DistributedProofreaders / dproofreaders

Distributed Proofreaders is a web application intended to ease the process of converting public domain books into e-texts.
https://www.pgdp.net
GNU General Public License v2.0
46 stars 28 forks source link

Stop logging WordCheck corrections #1242

Closed cpeel closed 1 day ago

cpeel commented 1 week ago

Every time someone submits a correction in WordCheck, in the record of the event itself we write the corrected text to the corrections column in the wordcheck_events table. They look like this:

[-Laman-] {+Lamán+}
[-Komarov-] {+Komaróv+}
[-pubHcist-] {+publicist+}
[-Vyazemsky-] {+Vyázemsky+}

But we never use it.
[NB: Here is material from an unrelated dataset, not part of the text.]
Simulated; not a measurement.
{"material": "amorphous Si₉₄Ti₆ oxynitride with 14% N", "family": "silicate, aluminate and oxynitride glasses", "design": {"Al": 0, "Mg": 0, "Sr": 0, "La": 0, "Y": 0, "Sc": 0, "Ta": 0, "Ti": 6, "nitrogen": 14}, "nominal_atomic_percent": {"Si": 32.76, "Ti": 2.09, "O": 56.03, "N": 9.12}, "method": "One small cell of this glass, which a learned potential quenched from the melt. r²SCAN in the DFT code relaxed the atoms without spin, in a cell whose volume the potential had set, and HSE06 was run on the result. A gap lies between a cell's highest filled and lowest empty levels at Γ, so tail and defect states count. The formation energy is from the elements' crystals and O₂ and N₂ molecules, with no correction. The quench is many orders of magnitude faster than any real melt's, and the glass has no hydrogen or pores, so a deposited film may be denser or lighter. This composition may crystallise, unmix or lose nitrogen when it is really melted.", "check_against_measurements": "None of these values has been checked against measurements.", "atoms_in_the_cell": {"N": 8, "O": 46, "Si": 27, "Ti": 2}, "shows_crystalline_order": false, "formation_energy_ev_per_atom": -2.602, "r2scan_gap_ev": 2.881, "hse06_gap_ev": 4.101, "relaxation": {"converged": true, "steps": 7, "energy_change_ev": -0.143, "largest_force_left_ev_per_angstrom": 0.041}, "structure_from_the_learned_potential": {"cubic_cell_side_angstrom": 10.544, "positions_angstrom": {"N": [[7.119, 0.077, 3.429], [2.51, 2.05, 4.716], [5.893, 2.514, 2.337], [2.153, 7.355, 5.971], [5.208, 10.005, 8.234], [6.971, 7.671, 3.697], [0.926, 2.612, 2.519], [0.271, 5.952, 0.214]], "O": [[10.205, 7.929, 7.469], [8.666, 1.989, 2.076], [8.875, 7.603, 9.8], [3.284, 0.111, 9.531], [5.156, 2.447, 5.118], [9.893, 0.03, 3.309], [0.688, 9.538, 5.355], [1.773, 6.866, 8.558], [9.197, 4.267, 2.501], [8.867, 6.977, 1.856], [2.507, 9.741, 7.249], [7.776, 9.048, 7.921], [9.399, 6.156, 4.319], [8.476, 2.7, 7.235], [6.172, 9.184, 5.757], [3.451, 4.168, 6.266], [7.468, 2.337, 4.611], [5.45, 5.929, 10.085], [4.62, 6.215, 4.505], [1.582, 4.417, 9.461], [3.029, 6.502, 0.256], [9.952, 9.917, 9.237], [10.539, 3.679, 4.879], [4.941, 6.785, 1.989], [10.137, 3.172, 0.255], [0.214, 8.572, 0.812], [5.403, 0.6, 0.402], [4.793, 8.525, 0.03], [8.799, 10.258, 1.025], [7.319, 4.347, 0.562], [3.648, 1.614, 7.183], [6.836, 4.398, 8.489], [8.464, 4.998, 6.343], [5.154, 3.226, 10.329], [9.471, 0.922, 5.738], [0.791, 0.682, 0.595], [9.446, 4.597, 8.761], [3.163, 9.705, 4.786], [2.247, 0.238, 2.668], [4.679, 0.639, 3.576], [2.161, 4.705, 3.997], [8.685, 9.059, 5.031], [6.947, 5.395, 3.16], [7.011, 0.783, 6.736], [3.266, 2.05, 1.145], [0.424, 5.576, 6.503]], "Si": [[4.574, 6.964, 0.426], [4.904, 2.082, 0.956], [8.52, 0.382, 2.482], [1.837, 1.406, 1.63], [3.135, 0.554, 3.966], [1.385, 3.245, 4.064], [1.791, 6.003, 9.923], [9.837, 5.06, 5.453], [5.999, 1.609, 3.867], [9.855, 10.158, 4.88], [6.16, 4.464, 9.97], [4.766, 10.026, 9.936], [9.201, 8.625, 8.559], [7.151, 9.195, 4.439], [2.147, 9.056, 5.826], [10.264, 10.045, 0.294], [0.954, 6.966, 7.158], [3.62, 0.158, 7.912], [3.727, 2.595, 5.86], [5.697, 6.584, 3.381], [8.243, 6.568, 3.27], [8.088, 1.737, 6.014], [6.553, 9.856, 7.203], [9.975, 3.017, 1.855], [9.806, 7.259, 0.565], [10.525, 4.453, 9.928], [8.266, 4.195, 7.749]], "Ti": [[3.035, 5.673, 5.272], [7.391, 3.695, 2.239]]}}, "structure_relaxed_by_dft": {"cubic_cell_side_angstrom": 10.544, "positions_angstrom": {"N": [[7.129, 0.093, 3.476], [2.508, 2.05, 4.745], [5.895, 2.52, 2.319], [2.154, 7.377, 5.971], [5.214, 10.03, 8.22], [6.983, 7.673, 3.683], [0.929, 2.626, 2.546], [0.26, 5.968, 0.196]], "O": [[10.211, 7.936, 7.483], [8.665, 2.025, 2.12], [8.873, 7.62, 9.8], [3.285, 0.081, 9.531], [5.146, 2.389, 5.14], [9.876, 0.006, 3.283], [0.716, 9.587, 5.333], [1.772, 6.844, 8.551], [9.202, 4.316, 2.526], [8.865, 7.011, 1.861], [2.499, 9.774, 7.245], [7.797, 9.082, 7.897], [9.406, 6.177, 4.353], [8.48, 2.669, 7.223], [6.162, 9.142, 5.751], [3.474, 4.186, 6.251], [7.455, 2.383, 4.585], [5.444, 5.879, 10.049], [4.617, 6.212, 4.459], [1.582, 4.408, 9.494], [3.039, 6.481, 0.247], [9.951, 9.936, 9.239], [10.52, 3.685, 4.896], [4.99, 6.761, 1.941], [10.123, 3.186, 0.3], [0.192, 8.605, 0.816], [5.394, 0.561, 0.403], [4.804, 8.491, 10.516], [8.774, 10.314, 1.009], [7.256, 4.305, 0.612], [3.666, 1.635, 7.213], [6.852, 4.326, 8.516], [8.474, 5.0, 6.375], [5.131, 3.168, 10.3], [9.473, 0.941, 5.685], [0.783, 0.706, 0.6], [9.46, 4.56, 8.768], [3.223, 9.723, 4.808], [2.184, 0.231, 2.7], [4.644, 0.67, 3.485], [2.144, 4.715, 4.034], [8.698, 9.048, 5.029], [6.965, 5.393, 3.172], [7.004, 0.763, 6.642], [3.255, 2.028, 1.168], [0.45, 5.578, 6.511]], "Si": [[4.586, 6.937, 0.386], [4.89, 2.042, 0.948], [8.506, 0.404, 2.488], [1.822, 1.401, 1.654], [3.126, 0.557, 3.964], [1.382, 3.232, 4.106], [1.786, 5.998, 9.922], [9.842, 5.074, 5.481], [5.983, 1.597, 3.86], [9.864, 10.16, 4.861], [6.133, 4.408, 9.971], [4.772, 10.005, 9.912], [9.201, 8.646, 8.563], [7.163, 9.187, 4.453], [2.169, 9.072, 5.82], [10.241, 10.075, 0.294], [0.959, 6.983, 7.156], [3.614, 0.174, 7.919], [3.732, 2.593, 5.882], [5.725, 6.578, 3.352], [8.264, 6.559, 3.278], [8.09, 1.741, 5.965], [6.554, 9.857, 7.179], [9.976, 3.063, 1.905], [9.805, 7.281, 0.566], [10.535, 4.447, 9.949], [8.276, 4.155, 7.756]], "Ti": [[3.058, 5.676, 5.258], [7.382, 3.686, 2.282]]}}, "run_times": ["a learned potential's quench at 7 K/ps in LAMMPS, 4 melts to a run, 4 runs (396 to 399 atoms): 4,044 to 4,147 s each on 4 vCPUs (AMD EPYC).", "a learned potential's quench of 6 small cells in LAMMPS (83 atoms): 198 s on 4 vCPUs (AMD EPYC).", "r²SCAN relaxation, 6 runs (78 to 83 atoms): 34 to 88 s each on 16 vCPUs (Intel Xeon).", "r²SCAN single point, 6 runs (78 to 83 atoms): 8 to 13 s each on 16 vCPUs (Intel Xeon).", "HSE06 single point, 6 runs (78 to 83 atoms): 18 to 32 s each on 16 vCPUs (Intel Xeon)."]}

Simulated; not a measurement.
{"formula": "K2Ni(SO4)2·6H2O", "space_group": "P2_1/c", "property": "refractive index and optical absorption", "method": {"name": "r²SCAN+U by independent particles, moved to HSE06's gap, without excitons, local fields, phonons or spin–orbit coupling", "program": "dft", "known_error": "We have no test on magnets, and in our tests on 54 other crystals with direct gaps over 1.2 eV, it missed the refractive index measured below the gap by 3% on average."}, "notes": ["In a magnet one shift for all transitions is crude, and those within an ion's own shell, which colour many such crystals, are missing.", "The onsets share the error of HSE06's gap. In our tests on 44 magnetic insulators of 3d metals, HSE06 missed the measured gap, mostly an edge of absorption, by 0.7 eV on average, and was usually too wide.", "The remaining notes are on the crystal's structure and ground state.", "In our tests on oxides of divalent Mn or Ni, the gap in r²SCAN with a U was mostly too narrow, by up to 1.8 eV.", "r²SCAN+U can choose the wrong magnetic order, or give one to a crystal that really has none."], "caution": "Some of these results are doubtful; see the notes after them.", "structure": {"cell": {"a": 6.132, "b": 12.101, "c": 8.921, "beta": 104.71}, "sites": [["K", "4e", 0.3449, 0.1569, 0.6357], ["Ni", "2a", 0, 0, 0], ["H", "4e", 0.0014, 0.6894, 0.6398], ["H", "4e", 0.0727, 0.5992, 0.7691], ["H", "4e", 0.0885, 0.123, 0.2518], ["H", "4e", 0.3181, 0.0862, 0.2174], ["H", "4e", 0.3292, 0.6448, 0.5278], ["H", "4e", 0.3408, 0.5571, 0.4012], ["S", "4e", 0.2768, 0.633, 0.0874], ["O", "4e", 0.035, 0.1145, 0.8317], ["O", "4e", 0.0537, 0.6712, 0.1047], ["O", "4e", 0.1644, 0.1118, 0.1687], ["O", "4e", 0.2496, 0.5713, 0.9411], ["O", "4e", 0.3016, 0.5664, 0.5005], ["O", "4e", 0.3846, 0.5593, 0.2185], ["O", "4e", 0.4266, 0.7298, 0.0894]], "relaxed_in": "r²SCAN+U (U = 2.4 eV on Ni)", "starting_structure": "a calculated one from the Materials Project"}, "values": {"refractive_index_at_long_wavelengths": 1.51, "electronic_permittivity": 2.28, "refractive_index_at_589_nm": 1.52, "refractive_index_at_589_nm_by_polarisation": {"nearly perpendicular to the bc plane": 1.51, "along b": 1.52, "at 3° from c": 1.53}, "birefringence_at_long_wavelengths": 0.013, "birefringence_at_589_nm": 0.013, "abbe_number": 83, "onset_of_direct_absorption_at_1_per_μm_eV": 6.73, "onset_above_band_gap_eV": 0.43, "onset_of_direct_absorption_at_10_per_μm_eV": 8.92, "direct_absorption_at_589_nm_per_μm": 0, "efficiency_of_an_ideal_solar_cell_0.5_μm_thick_by_direct_absorption_percent": 0.0}, "measured": ["Measured: refractive index 1.5022 (single crystal, at 671 nm, greatest principal value).", "Measured: refractive index 1.492 (monoclinic, at 589 nm, middle principal value).", "Measured: refractive index 1.484 (monoclinic, at 589 nm, least principal value).", "Measured: refractive index 1.4916 (at 589 nm, middle principal value).", "Measured: size of the birefringence 0.0215 (monoclinic Tutton's salt, single crystal, at 589 nm)."], "ground_state": {"method": "r²SCAN+U", "program": "dft", "energy_above_hull_meV_per_atom": 0, "magnetic_order": "ferromagnetic", "kind_of_order_is_decided_in_this_method": false}, "notes_on_the_results": {"notes": ["Every transition is moved up by 1.23 eV, which makes the least direct gap 6.47 eV, as in HSE06. The band gap in HSE06 is 6.31 eV, and without a phonon or the flip of a spin nothing is absorbed between the two.", "The transition across r²SCAN+U's least direct gap, at Γ, is forbidden or nearly so: its Kane energy 2|p|²/m is under 0.01 eV. The first transition at that point whose mean Kane energy is 1 eV or more lies 1.64 eV higher.", "Some polarisation reaches 1 per μm at 6.59 eV, but from 7.01 to 7.35 eV none does, and only at 7.55 eV do they all. The first polarisation lies nearly perpendicular to the ab plane and the last at 13° from a, 71° apart. In between, the strongest absorption falls back to 0.08 per μm, at 7.14 eV.", "Up to 13 eV, the mean ε₂, smoothed by 0.1 eV, has a peak of 2.3 at 10.7 eV.", "A weaker band lies below the main absorption, and the onset at 1 per μm may be either's.", "The remaining notes are on the crystal's structure and ground state.", "The magnetic order is undecided, since the lowest states are too close to rank with confidence."]}, "run_times": {"this_property": ["HSE06 single point with band energies (62 atoms, 12 k-points, bands at 7 k-points, spin-polarised): 66 s on 32 vCPUs (AMD EPYC).", "r²SCAN+U single point with independent-particle optics (62 atoms, 72 k-points, 309 bands, k·p interpolation between the k-points, spin-polarised): 2.8 min on 16 vCPUs (AMD EPYC).", "r²SCAN+U single point with independent-particle optics (62 atoms, 72 k-points, 1 k-point for the optics, 112 empty bands, spin-polarised): 2.4 min on 16 vCPUs (AMD EPYC).", "Together these used 2.0 vCPU-hours."]}}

Ever. Nor have we ever used it. At some point (circa 2007) we thought that data might come in handy for some analysis later but here we are ~17 years later and nada.

This PR:

  1. stops collecting the data
  2. includes an upgrade script to drop the column

Before we drop the column from PROD I intend to do write a dump of this SQL query to a file in some structured format:

select projectid, image, round_id, corrections from wordcheck_events where corrections <> "";

That data might be useful to some researcher somewhere who is interested in common scannos -- the projectid could give them information on the language and if they really cared they could reference it back to the scan and page text. I'll do the same for the wordcheck_events in the archive table too (dump the data and then drop the column).

Sandbox to confirm I didn't break WordCheck itself from the corrections excising: https://www.pgdp.org/~cpeel/c.branch/stop-wc-correction-logging/

cpeel commented 1 week ago

@lhamilton1 - please confirm this approach sounds good to you.

lhamilton1 commented 1 week ago

I approve